If you wanted evidence of time’s inevitable erosion of even the most resistant of talents, you would’ve found it just before halftime of today’s Barcelona-Liverpool Champions League semifinal. It was then that Lionel Messi intercepted a backpass just past the halfway line, found himself essentially 1-v-2 against the Liverpool center backs, and—rather than inflict upon them the terrifying speed and elusiveness on the ball that was once the very essence of his game—instead slowed things down, biding his time until help arrived. When he did finally make his move, the window had passed and the chance came to nothing. It was a result almost antithetical to the player we’ve known Messi to be for all these years:

The Messi of old never would’ve let an opportunity like that pass him by. The Messi of old would’ve eaten up Virgil van Dijk and Joel Matip the way he did, for instance, every man on Athletic Bilbao’s right flank in 2015, or Getafe’s entire team in 2007. The Messi of today, 15 years into his career and 31 years old, must know he isn’t as quick as he was then, that his tank doesn’t have the gas for a full-throttle sprint down half the pitch anymore, that the relentless and anarchic running of his youth is beyond him now.


But then again, the Messi of old couldn’t have scored the most spectacular of his two goals against Liverpool today, unleashing his favorite new trick with a stupendous free kick that gave Barcelona a 3-0 lead that has them in commanding position to reach the Champions League final:

Messi today is still far and away the best player on the planet. Messi is no longer as good as he once was. Messi is having one of his best seasons ever. These statements may seem contradictory, but they are true. They testify to the true absurdity of his peak prowess and to his stubborn refusal to acquiesce to senescence by tweaking and adding to his game to stay on top.

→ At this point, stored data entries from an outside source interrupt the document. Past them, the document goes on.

DFT results

- Pb2ScNbO6 (P4/mmm): SevenNet-l3i5 (machine-learned potential) E$_{form}$ -2.22 eV per atom
- Cs3AuS (P63/mmc): DFT-PBEsol E$_{form}$ -0.56 eV per atom
- Pt4B3 (C2/c): DFT-PBEsol E$_{form}$ -0.09 eV per atom
- LaLuO$_{8}$Ta$_{2}$ (P2, No. 3): DFT-r2SCAN E$_{form}$ -3.54 eV per atom
- Al$_{3}$O$_{6}$Ti (R3, No. 146): rev-vdW-DF2 E$_{form}$ -3.15 eV per atom
- Al$_{2}$O$_{6}$SnSr (I-42m, No. 121): DFT-PBEsol E$_{form}$ -2.58 eV per atom
- AlAsBiIn (Pmm2, No. 25): DFT-PBE E$_{form}$ -0.11 eV per atom
- Hf$_{2}$S$_{3}$Se (P3m1, No. 156): DFT (LDA) E$_{form}$ -1.71 eV per atom
- Pb3ZrTi2O9 (P4mm): DFT-PBEsol (remark: doubtful: it includes the strain energy of another functional's geometry) E$_{form}$ -2.40 eV per atom
- InMo$_{3}$ (Fm-3m, No. 225): DFT-PBEsol E$_{form}$ 0.37 eV per atom
- As$_{2}$Ga$_{5}$NP$_{2}$ (R3m, No. 160): DFT-r2SCAN E$_{form}$ -0.32 eV per atom
- Sr2TiNbO6 (P4/mmm): DFT-PBE E$_{form}$ -3.01 eV per atom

Within HSE06, KAg3CdC6N6 (P312, #149) is found to have a calculated electronic band gap of 3.48 eV.
Within LDA, Co3Pd (P63/mmc, #194) (moments aligned ferromagnetically) is found to have a magnetization M of 1.38 μB per atom.
Within PET-OMAD-S (machine-learned potential), CrB-type vanadium monoboride (Cmcm, #63) (-4.5% uniaxial deformation along [010]) is found to have an E(ε) − E(0) of 34.54 meV/atom and a longitudinal stress in uniaxial tension (+) or compression (−) of -29.38 GPa.
CsIF6 (R-3m) was studied in mBJ, where its median energy of optical transitions equals 9.620 eV.
Within GLLB-SC, RbCdInI4Br2 (C2, #5) ((001) plane strained biaxially by +0.75%) is found to have a calculated electronic band gap of 3.59 eV.
Within r2SCAN, CsIO3 (cesium iodate) (R3m, #160) ((0001) plane strained biaxially by -1.6%) (remark: doubtful: two programs disagree under PBEsol) is found to have an average electron effective mass of 0.58 m_e.
Within WC, Cd3BeSSe3 (P3m1, #156) is found to have a directional harmonic mean hole mass ⟨1/mh*⟩⁻¹ of 0.239 m_e.
Within r2SCAN, Pb4Cd2Se5Te (P-3m1) is found to have a bulk modulus of 54 GPa.
tetragonal PbBi2Ta2O9 was studied in PBEsol, where its average electron effective mass equals 0.44 m_e.
CaYB2S6 (R-3) (at 1.5 GPa) was studied in r2SCAN, where its cell parameter a equals 6.137 Å, its unit-cell edge length c equals 20.37 Å, its theoretical density equals 2.571 g/cm^3, its mean nearest-neighbour distance equals 1.994 Å, its shortest bond length from Ca to its first coordination sphere equals 2.801 Å and its longest Ca–neighbour distance in the first coordination sphere equals 2.801 Å.
Within vdW-DF2, Hf5Pd (Cmmm) (+0.5% uniaxial strain along [100]) is found to have a DOS within ~0.2 eV of EF of 1.395 states/eV per atom, an E(ε) − E(0) of 0.231 meV/atom and a longitudinal stress in uniaxial tension (+) or compression (−) of 0.546 GPa.
Within HSE06, HfRh (P4/mmm, #123) is found to have a calculated electronic band gap of 0.00 eV. In experiments on HfRh (phase not stated), the band gap is 0 eV (a metal, no gap).
Pt7Co (Fm-3m, #225) was studied in LDA (remark: doubtful: it includes the strain energy of another functional's geometry), where its heat of formation equals 0.00 eV atom⁻¹.
Within SG4, AgCuCoSn (Pmmm, #47) (+4.5% shear, axes [010] and [100]) (remark: without LO-TO splitting) is found to have a maximum zone-center phonon frequency (no LO-TO splitting) of 235 cm⁻¹.
SiTe (silicon monotelluride) (Imma, #74) was studied in LDA, where its average volume per atom equals 29.9 Å³/atom.
Cs2NpI6 (Fm-3m, #225) was studied in MS-PBEl, where its average volume per atom equals 54.8 Å³/atom.
Pd4AgAu2 (C2, #5) (C2-ordered) was studied in EAM (force field), where its modulus of rigidity (Hill average) equals 39.16 GPa, its E_Hill equals 109.2 GPa, its highest Γ-point phonon frequency of the simulation cell equals 190.0 cm⁻¹, its ΔE relative to the C2/c configuration equals -1.164 meV/atom, its polycrystalline Poisson's ratio ν (Hill average) equals 0.394 and its longitudinal wave velocity of the polycrystalline aggregate equals 3.981 km s⁻¹.
Sc6Bi2SbTe3 (C2/m, #12) was studied in LDA, where its calculated electronic band gap equals 0.00 eV.
Mg2GaAl3O8 (R3m, #160) ((10-10) plane strained biaxially by +1.2%) was studied in r2SCAN, where its average electron effective mass equals 0.36 m_e.
Within PBEsol+U, EuPd2Si2 (P4/nmm) is found to have a DOS within ~0.2 eV of EF of 0.496 states/eV per atom, a spin polarization ratio near the Fermi energy of 4.90 % and a largest local spin magnetic moment μ_spin of 6.683 μB.
HfZrAg (I4mm, #107) was studied in r2SCAN, where its heat of formation equals -0.11 eV atom⁻¹.
Within PBEsol+D3(BJ), C10H10Au2Cl2N2Se2 (P-1, #2) (remark: doubtful: it includes the strain energy of another functional's geometry) is found to have a heat of formation of 0.03 eV atom⁻¹.
Within optB88-vdW, Mn6Bi2P (P-62m, #189) (AFM stacking of FM (0001) layers) is found to have a DOS within ~0.2 eV of EF of 1.092 states/eV per atom, a spin polarization ratio near the Fermi energy of -19.79 % and a largest local spin magnetic moment μ_spin of 3.089 μB.
PtSbSe (Pmn21, #31) was studied in r2SCAN, where its DOS within ~0.2 eV of EF equals 0.487 states/eV per atom, its modulus of rigidity (Hill average) equals 31.46 GPa, its E_Hill equals 86.01 GPa, its relative total energy (P213 phase taken as zero) equals 17.26 meV/atom, its polycrystalline Poisson's ratio ν (Hill average) equals 0.367 and its longitudinal wave velocity of the polycrystalline aggregate equals 3.933 km s⁻¹.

Today’s performance was the perfect example. Both Barça and Liverpool came into today’s match clearly fearing their opponent’s power. Both teams went with starting lineups that diverged from their typical styles of play, aimed mostly at playing a more cautious, defensive game. Neither team wanted to let the other’s main weapons fire; both bet that their own weapons would be able to get off a few crucial shots more or less by themselves. Both plans were sound, and both worked to a large extent. But only one of these two teams has Messi, and that made all the difference.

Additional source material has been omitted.